LAS CRUCES -- Monitoring the climate along the Rio Grande is critical to managing a steady, reliable water source. To track water and weather conditions along the river, the Middle Rio Grande Conservancy District is installing 10 new weather stations provided by the Bureau of Reclamation.

"These electronic sensors monitor air temperature, relative humidity, soil temperature and moisture, precipitation, solar radiation and wind speed and direction," said Ted Sammis, New Mexico's climatologist and a hydrologist with New Mexico State University's Agricultural Experiment Station. "This information will allow us to better manage and monitor the Rio Grande resources."

The Elephant Butte Conservation District also is installing two dataloggers, making the total 12.

Steve Hansen with the U.S. Bureau of Reclamation is coordinating the project. "We will be using this network to model daily operations on the river," Hansen said.

This new evapotranspiration monitoring network project is about 50 percent complete, with several weather stations already on-line.

Evapotranspiration is the loss of water by both evaporation from open water and transpiration from plants along the river, as well as irrigated crops in the valley.

Evapotranspiration in the Rio Grande corridor, which includes both the forest along the river and the Rio Grande itself, accounts for about 60 percent of the total water used, Hansen said.

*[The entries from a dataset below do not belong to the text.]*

# ML estimates for possibly hypothetical materials (not simulated directly)

compound, symmetry, case, functional, remark, result
β-Ta2N(10-10)/cubic indium arsenide (110), -, -, ML-r2SCAN+rVV10 with HSE06 band edges, this method failed a lab check, electron Schottky barrier -0.33 eV
RuTaO4, I41md, "neutral Ta vacancy, Ta-rich", ML-r2SCAN, -, formation energy E_f 8.90 eV
orthorhombic Mg6Al10ZnInCo6, Amm2, -, ML-r2SCAN, -, shear elastic modulus 55 GPa
amorphous 75.8ZrO2–24.2Ga2O3 (mol%), -, -, ML-r2SCAN with HSE06's shift, a learned potential made the glass; this method failed a lab check, estimated Tauc-plot optical bandgap 5.09 eV
Td-WTe2/1L tin monoxide, -, -, ML-r2SCAN+rVV10, -, unrelaxed work of separation W_sep 0.20 J/m²
tetragonal Ba3Zn9Hg3Te17Se10, I-42d, -, ML-r2SCAN+rVV10, -, "Tr(κL)/3 of the isotopically pure material at 300 K (BTE, r2SCAN functional) 0.42 W/(m·K)"
rhombohedral AlPI2F4, R3, -, ML-r2SCAN+rVV10, -, hole effective mass 2.19 m_e
rhombohedral Mg4O3Se, R3m, -, ML-r2SCAN and r2SCAN+rVV10, -, ε(0) 6.7
triclinic Zr6PO12, P1, -, ML-r2SCAN+U, -, B0 167 GPa
"Pd2Ga on Si(001), with segregated W", -, -, ML-r2SCAN, -, interfacial energy σ 0.79 J/m²
monoclinic AgCdInSe3, Cm, nitrogen incorporated on the selenium sublattice, ML-HSE06, further charges may be stable, transition level ε(0/−1) measured from the VBM 0.04 eV
monoclinic Mo3(CO3)2(OH)2, P2_1/c, -, ML-r2SCAN, -, B0 80 GPa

According to ML-DFT-r2SCAN, I2 Li5 N1 [R3̄m] has an elastic constant (C11) of 61 GPa.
A fitted model's guesses for known or invented materials.

Within ML-r2SCAN+rVV10, Mg/Al-doped SiO₂ glass (12 cation % Mg and 4 cation % Al) (remark: a learned potential made the glass) is found to have a density of 2.3 g/cm³.
Zr₂₁.₆Hf₇.₉Nb₃.₃O₆₇.₂ glass was studied in ML-r2SCAN+rVV10 (remark: a learned potential made the glass), where its density equals 6.4 g/cm³.
copper-zirconium-silicon glass (67 at.% Cu, 27 at.% Zr and 6 at.% Si) was studied in ML-r2SCAN meta-GGA (remark: a learned potential made the glass), where its density equals 7.8 g/cm³.
Within ML-r2SCAN+rVV10, Ga₂₃.₃Zn₁₂.₉W₄O₅₉.₈ glass (remark: a learned potential made the glass) is found to have a density of 5.5 g/cm³.
Within ML-r2SCAN+rVV10, amorphous Ge11Sn11Ag22Se56 (remark: a learned potential made the glass) is found to have a density of 5.8 g/cm³.
Within ML-r2SCAN+rVV10, amorphous Al49As9Ge12Se30 (remark: a learned potential made the glass) is found to have a density of 3.9 g/cm³.
Within ML-r2SCAN+rVV10, amorphous Ga46Sn38In16 oxide (remark: a learned potential made the glass) is found to have a density of 6.2 g/cm³.
amorphous Si57Ge25Bi18 oxide was studied in ML-r2SCAN+rVV10 (remark: a learned potential made the glass), where its density equals 3.7 g/cm³.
# Output of a DFT surrogate for possibly hypothetical materials (not first-principles results)

ML-HSE06+SOC predicts that In0.375Al0.3125Ga0.3125Sb/InAs on In0.5Ga0.5Sb(001) (remark: this method failed a lab check) has a conduction band offset E_c(InAs) − E_c(In₀.₃₇₅Al₀.₃₁₂₅Ga₀.₃₁₂₅Sb) of -1.03 eV.

ML-HSE06+SOC gives In0.4375Ga0.5625P/In0.9375Ga0.0625As0.5Sb0.5 on In0.625Ga0.375Sb(001) (remark: this method failed a lab check) a conduction band offset E_c(In₀.₉₃₇₅Ga₀.₀₆₂₅As₀.₅Sb₀.₅) − E_c(In₀.₄₃₇₅Ga₀.₅₆₂₅P) of -0.03 eV.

"The climate data collected from the weather station dataloggers will be combined with crop acreage data to calculate the evapotranspiration component of the water balance for the entire river," Sammis said.

Information from the new network, including real-time weather data and a clickable map displaying daily evapotranspiration rates, will be available on the World Wide Web at http://www.usbr.gov/rsmg/nexrad/riogrande.html.

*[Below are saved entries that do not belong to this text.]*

# Output of a DFT surrogate (not calculations)

Ba6Nb2In2Cu3S13 (Cm) / ML-r²SCAN / ħω of the lowest plasmon 11.1 eV
CoLa2Y (P63mc) / ML-r²SCAN / ħω of the lowest plasmon 10.5 eV
GaHfNiSi (F-43m) / ML-r²SCAN / ħω of the lowest plasmon 17.7 eV
Hf5In3S (P63/mcm) / ML-r²SCAN / ħω of the lowest plasmon 15.9 eV
BiSc5Te5 (C2/m) / ML-r2SCAN+rVV10 / ħω of the lowest plasmon 15.3 eV
AlAuPd4 (C2/m) / ML-r²SCAN / ħω of the lowest plasmon 18.8 eV
C2Ru2ScTi (P2/m) / ML-r²SCAN / ħω of the lowest plasmon 14.3 eV
V2InN (P63/mmc) / ML-r²SCAN / ħω of the lowest plasmon 13.8 eV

Learned estimates of DFT results for real and hypothetical materials (not simulated directly)

- TaPd2 on Ga2AsSb(001): ML-r2SCAN interfacial energy 0.44 J/m2
- ScZn/c-BN (001) Schottky contact: ML-r2SCAN interfacial energy 1.92 J/m2
- Ru on F-terminated diamond(110): ML-r2SCAN interfacial energy -1.62 J/m2
- YIn/silicon (111) Schottky contact, with segregated Cl: ML-r2SCAN interfacial energy -0.58 J/m2
- AgZn/c-BN (110) Schottky contact: ML-r2SCAN interfacial energy 3.60 J/m2
- PtCoO<sub>2</sub>/H-terminated diamond (001) Schottky contact: ML-r2SCAN interfacial energy -0.07 J/m2
- ErAu<sub>2</sub>/diamond (111) Schottky contact: ML-r2SCAN interfacial energy 3.44 J/m2
- hafnium disilicide/F-terminated diamond (001) Schottky contact: ML-r2SCAN interfacial energy -2.51 J/m2
- ScGa/germanium (110) Schottky contact: ML-r2SCAN interfacial energy -0.38 J/m2
- BePd/gallium antimonide (110) Schottky contact: ML-r2SCAN interfacial energy 0.60 J/m2
- titanium hydride/In<sub>2</sub>AsP (110) Schottky contact: ML-r2SCAN interfacial energy 0.88 J/m2
- nickel arsenide/6H-SiC (0001) Schottky contact: ML-r2SCAN interfacial energy 1.51 J/m2
- TaPd3 on GaAs(110): ML-r2SCAN interfacial energy 0.68 J/m2
- platinum digermanide/SiGe (001) Schottky contact: ML-r2SCAN interfacial energy 0.70 J/m2
- nitinol/cadmium sulfide (000-1) Schottky contact: ML-r2SCAN interfacial energy -0.82 J/m2
- TaPd<sub>2</sub>/cadmium telluride (001) Schottky contact: ML-r2SCAN interfacial energy 0.80 J/m2
- TiCr<sub>2</sub>/F-terminated diamond (001) Schottky contact: ML-r2SCAN interfacial energy -1.66 J/m2
- HfSi2 on Ge(001): ML-r2SCAN interfacial energy 0.68 J/m2
- TaRh<sub>3</sub>/AlGaAs<sub>2</sub> (001) Schottky contact: ML-r2SCAN interfacial energy 0.69 J/m2
- niobium monoxide/β-Ga<sub>2</sub>O<sub>3</sub> (-201) Schottky contact: ML-r2SCAN interfacial energy -2.58 J/m2
- PdGa<sub>5</sub>/beryllium telluride (110) Schottky contact: ML-r2SCAN interfacial energy 0.48 J/m2
- Sn4As3 on ZnS(001): ML-r2SCAN interfacial energy 0.64 J/m2
- PtIn2 on 6H-SiC(0001): ML-r2SCAN interfacial energy 1.74 J/m2
- dirhodium phosphide/cadmium selenide (10-10) Schottky contact: ML-r2SCAN interfacial energy 1.11 J/m2
- TiGa<sub>3</sub>/SiGe (001) Schottky contact: ML-r2SCAN interfacial energy 1.08 J/m2
- TiRu/4H-SiC (0001) Schottky contact: ML-r2SCAN interfacial energy 2.34 J/m2
- lead/diamond (111) Schottky contact: ML-r2SCAN interfacial energy 3.87 J/m2
- vanadium diantimonide/boron arsenide (110) Schottky contact: ML-r2SCAN interfacial energy 1.27 J/m2
- tantalum carbide/6H-SiC (0001) Schottky contact: ML-r2SCAN interfacial energy 1.81 J/m2
- YPd<sub>3</sub>/indium phosphide (001) Schottky contact: ML-r2SCAN interfacial energy 0.06 J/m2
- ScRh/zinc selenide (001) Schottky contact: ML-r2SCAN interfacial energy 0.18 J/m2
- PdSn<sub>4</sub>/gallium arsenide (110) Schottky contact: ML-r2SCAN interfacial energy 0.66 J/m2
K2ZnSi3O8 [No. 4] / ML-r²SCAN / effective mass of holes 12.7 m₀
ZnGeTeO6 [No. 150] / ML-r²SCAN / bulk modulus B 170 GPa
ordered BaTe0.5S2.5 [No. 36] / ML-r²SCAN / formation enthalpy -1.23 eV atom⁻¹
P63/mmc Sc2O2S(0001) on P63/mmc K3As(0001) / ML-r2SCAN+rVV10 (remark: this method failed a lab check) / ideal work of separation (W_sep) 0.28 J/m²
Sc5Sn3 on top of diamond(100) / ML-r2SCAN with HSE06 band edges (remark: this method failed a lab check) / electron injection barrier 4.03 eV
glassy Zr–Pb–O–N (32.1 at.% Zr, 5.7 at.% Pb, 46.6 at.% O and 15.5 at.% N) / ML-r2SCAN+rVV10 (remark: a learned potential made the glass) / formation energy E_f -2.91 eV atom⁻¹
Al2ReTcAs12W7 [No. 132] / ML-r²SCAN / plasma energy 2.37 eV
C15H14N2O2 [No. 7], chlorine-on-oxygen substitution, growth conditions most conducive to defect formation / ML-r2SCAN+rVV10 with HSE06 band edges (remark: further charges may be stable) / defect formation energy with EF halfway between the VBM and CBM 1.74 eV
Dy2FeCo3 [No. 166] / ML-r²SCAN / shear modulus 33.3 GPa
NaNi2IO6 [No. 31] / ML-HSE06 / predicted energy gap 2.96 eV
V on top of Ge(110) / ML-r2SCAN with HSE06 band edges (remark: this method failed a lab check) / electron injection barrier 0.58 eV
glassy Si–Sr–Y–O–N (24.6 at.% Si, 9 at.% Sr, 7.4 at.% Y, 38.3 at.% O and 20.6 at.% N) / ML-r²SCAN (remark: a learned potential made the glass) / predicted band gap Eg including band-tail states 3.41 eV
bilayer HfBr / ML-r2SCAN+rVV10 (remark: this method failed a lab check) / work of adhesion (Wad) 0.288 J/m²
KSnI3 [Pna21], (012) surface / ML-r2SCAN+rVV10 / E_surf 0.19 J/m²
Zr2O3 [No. 62] / ML-r2SCAN+U (remark: without LO-TO splitting) / highest-frequency Γ mode without LO–TO splitting 615 cm⁻¹
PtIrBr7 [No. 15] / ML-r2SCAN+rVV10 / predicted energy gap 1.04 eV
HfMgGeBi4PdO12 [No. 45] / ML-r²SCAN / formation enthalpy -1.83 eV atom⁻¹
AlP0.9375As0.0625/In0.3125Al0.6875As0.9375P0.0625 heterojunction on In0.0625Ga0.9375As(001) / ML-HSE06+SOC (remark: this method failed a lab check) / VBM of AlAs0.0625P0.9375 relative to In0.3125Al0.6875As0.9375P0.0625 -0.54 eV
Zr2Mg3Sc2 [No. 12] / ML-r²SCAN / plasma energy 2.55 eV
La3BiSe6 [No. 206] / ML-HSE06 / predicted energy gap 2.24 eV
amorphous Hf0.8Zr0.2O1.22N0.52–1L WSe2 interface / ML-r2SCAN with hybrid band edges (remark: a learned potential made the glass; this method failed a lab check) / conduction-edge offset (Hf0.8Zr0.2O1.22N0.52 relative to WSe2) 1.11 eV
Cd0.0625Zn0.9375Se/InP0.125As0.875 heterojunction on GaAs(001) / ML-HSE06+SOC (remark: this method failed a lab check) / VBM of Zn0.9375Cd0.0625Se relative to InAs0.875P0.125 -1.11 eV
LiCa2TcN4 [No. 31] / ML-r²SCAN / shear modulus 30.0 GPa
Mg2CuAg4 [No. 139] / ML-r²SCAN / formation enthalpy -0.07 eV atom⁻¹
CeSn3(221) slab [No. 221] / ML-r²SCAN / WF 3.65 eV
Na3Li3Fe3(AsO4)4 [No. 199] / ML-HSE06, on the structure from r2SCAN+U / optical dielectric constant 2.93
Sc5Ti3Te8 [R-3m] / ML-r²SCAN (remark: without LO-TO splitting) / highest-frequency Γ mode without LO–TO splitting 245 cm⁻¹
GaSb0.5As0.5/In0.125Al0.4375Ga0.4375Sb heterojunction on AlSb(001) / ML-HSE06+SOC (remark: this method failed a lab check) / CBM of In0.125Al0.4375Ga0.4375Sb relative to GaAs0.5Sb0.5 0.84 eV
CuGaSnS4 [No. 74] / ML-r²SCAN / effective mass of holes 0.93 m₀
CaCu2SiTe4 [I-42m] / ML-r²SCAN / r2SCAN high-frequency relative permittivity 8.7
Ba2RaCaSe4 [No. 10] / ML-HSE06 / optical dielectric constant 4.77
Ra8Co8O19 [No. 12] / ML-r²SCAN / formation enthalpy -1.99 eV atom⁻¹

This information also will be accessible through the New Mexico Climate Center at http://weather.nmsu.edu.

"NMSU's computer automatically updates its climate data base each evening by calling dataloggers across the state," Sammis said. The devices being installed along the Rio Grande also will be called by the computer.

"The middle Rio Grande basin has a history of consuming a large amount of water," Hansen said. "There is a real need to monitor and understand water use because in average years the Middle Rio Grande Basin is using more water than it receives on a renewable basis."